EXTRACT PROVIDED:
[Start of Attachment]

I already used 'new' on my ridiculously large array, so memory should be on the heap. I have tried using a smaller MAX_LIMIT such as 100,000 and my function works. Anyone knows why?
Also, I am wondering why I don't need to dereference my pointer arr. For example, arr[y] = false works, but *arr[y] or (*arr)[y] doesn't. Hopefully this can be clarified too.
Thanks for reading this and I appreciate any help.

There are two types of issues in the posted code, the memory managment and the algorithms.
Resource acquisition
The program exhibits three kinds of memory allocation:
Variable length array. In main, out is declared as int out[maxi], maxi beeing a variable, not a compile time constant. This is a C99 feature, it's never been part of any C++ standard, even if it is offered as a feature by some compiler.
bool *arr = new bool[MAX_LIMIT];. Modern guidelines suggest to avoid the use of bare new to allocate memory and to prefer smart pointers, standard containers and in general to follow the RAII idiom, but that's not even the major problem here. MAX_LIMIT is way too big to not lead to a std::bad_alloc exception and also delete is never called.
In the same function there's also a loop which will end up accessing the (unlikely) allocated memory out of bounds: for (unsigned long long int x = 2; x <= MAX_LIMIT; x++) { if (arr[x]) {, x will eventually become MAX_LIMIT, but you'll run out of memory way before.
std::vector. That would be the way, if only the program wouldn't try to fill the vector primes with all the primes up to MAX_LIMIT, which is 1013-1 or almost 80TB assuming a 64-bit type.
Algorithm
The idea is to first calculate all the possible primes and then, for each inputted number, to check if any of them is a factor. The problem is that the maximum possible number is a really big one, but the good news is that you don't need to calculate and store all the primes up to that number, but just to the square root of that.
Imagine to have tried all the primes up to that square root (let's call it S) and consequently divided the original number by any factor found. If there's still a remainder, that value isn't divisible by any of the mentioned primes and is less or equal to the original number. It has to be a prime number itself. All the possible factors <= S have been already ruled out, and so any hypothetical factor > S (what would be the result of the division by it? another already tested prime less than S).

[End of Attachment]

ASSIGNMENT:
According to the forum thread about the large array, which C++ exception is MAX_LIMIT too big not to lead to?

EXERCISE DATA:

[Start of Attachment]

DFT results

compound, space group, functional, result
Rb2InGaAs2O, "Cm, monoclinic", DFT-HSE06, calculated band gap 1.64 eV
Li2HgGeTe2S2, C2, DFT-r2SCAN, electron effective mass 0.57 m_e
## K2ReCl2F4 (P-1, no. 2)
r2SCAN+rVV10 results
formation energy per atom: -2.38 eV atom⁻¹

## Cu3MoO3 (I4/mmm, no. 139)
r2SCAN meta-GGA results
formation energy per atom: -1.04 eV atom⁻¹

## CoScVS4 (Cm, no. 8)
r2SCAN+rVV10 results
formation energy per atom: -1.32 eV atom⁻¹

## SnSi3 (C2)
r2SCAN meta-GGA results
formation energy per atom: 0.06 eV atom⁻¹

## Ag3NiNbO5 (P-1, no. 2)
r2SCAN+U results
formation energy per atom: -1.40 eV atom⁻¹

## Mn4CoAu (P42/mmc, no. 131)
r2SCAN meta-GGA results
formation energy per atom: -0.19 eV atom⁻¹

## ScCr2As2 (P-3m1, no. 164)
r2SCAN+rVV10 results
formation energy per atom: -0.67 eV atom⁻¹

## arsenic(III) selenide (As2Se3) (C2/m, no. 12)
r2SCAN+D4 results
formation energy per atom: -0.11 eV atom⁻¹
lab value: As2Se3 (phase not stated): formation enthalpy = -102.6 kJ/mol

[End of Attachment]
[Start of Attachment]

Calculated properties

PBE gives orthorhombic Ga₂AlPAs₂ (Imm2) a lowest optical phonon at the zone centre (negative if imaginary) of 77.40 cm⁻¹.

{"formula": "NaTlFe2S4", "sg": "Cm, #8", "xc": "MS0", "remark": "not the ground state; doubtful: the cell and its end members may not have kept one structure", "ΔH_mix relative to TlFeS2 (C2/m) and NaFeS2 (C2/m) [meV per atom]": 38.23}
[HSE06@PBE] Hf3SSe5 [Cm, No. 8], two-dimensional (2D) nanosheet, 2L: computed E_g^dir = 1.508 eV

[End of Attachment]
[Start of Attachment]

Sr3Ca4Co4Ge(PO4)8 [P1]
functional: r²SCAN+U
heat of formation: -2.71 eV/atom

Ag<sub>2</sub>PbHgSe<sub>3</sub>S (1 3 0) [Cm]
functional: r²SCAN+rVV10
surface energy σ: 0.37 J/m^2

[End of Attachment]

PROBLEM SOLUTION:
A std::bad_alloc exception.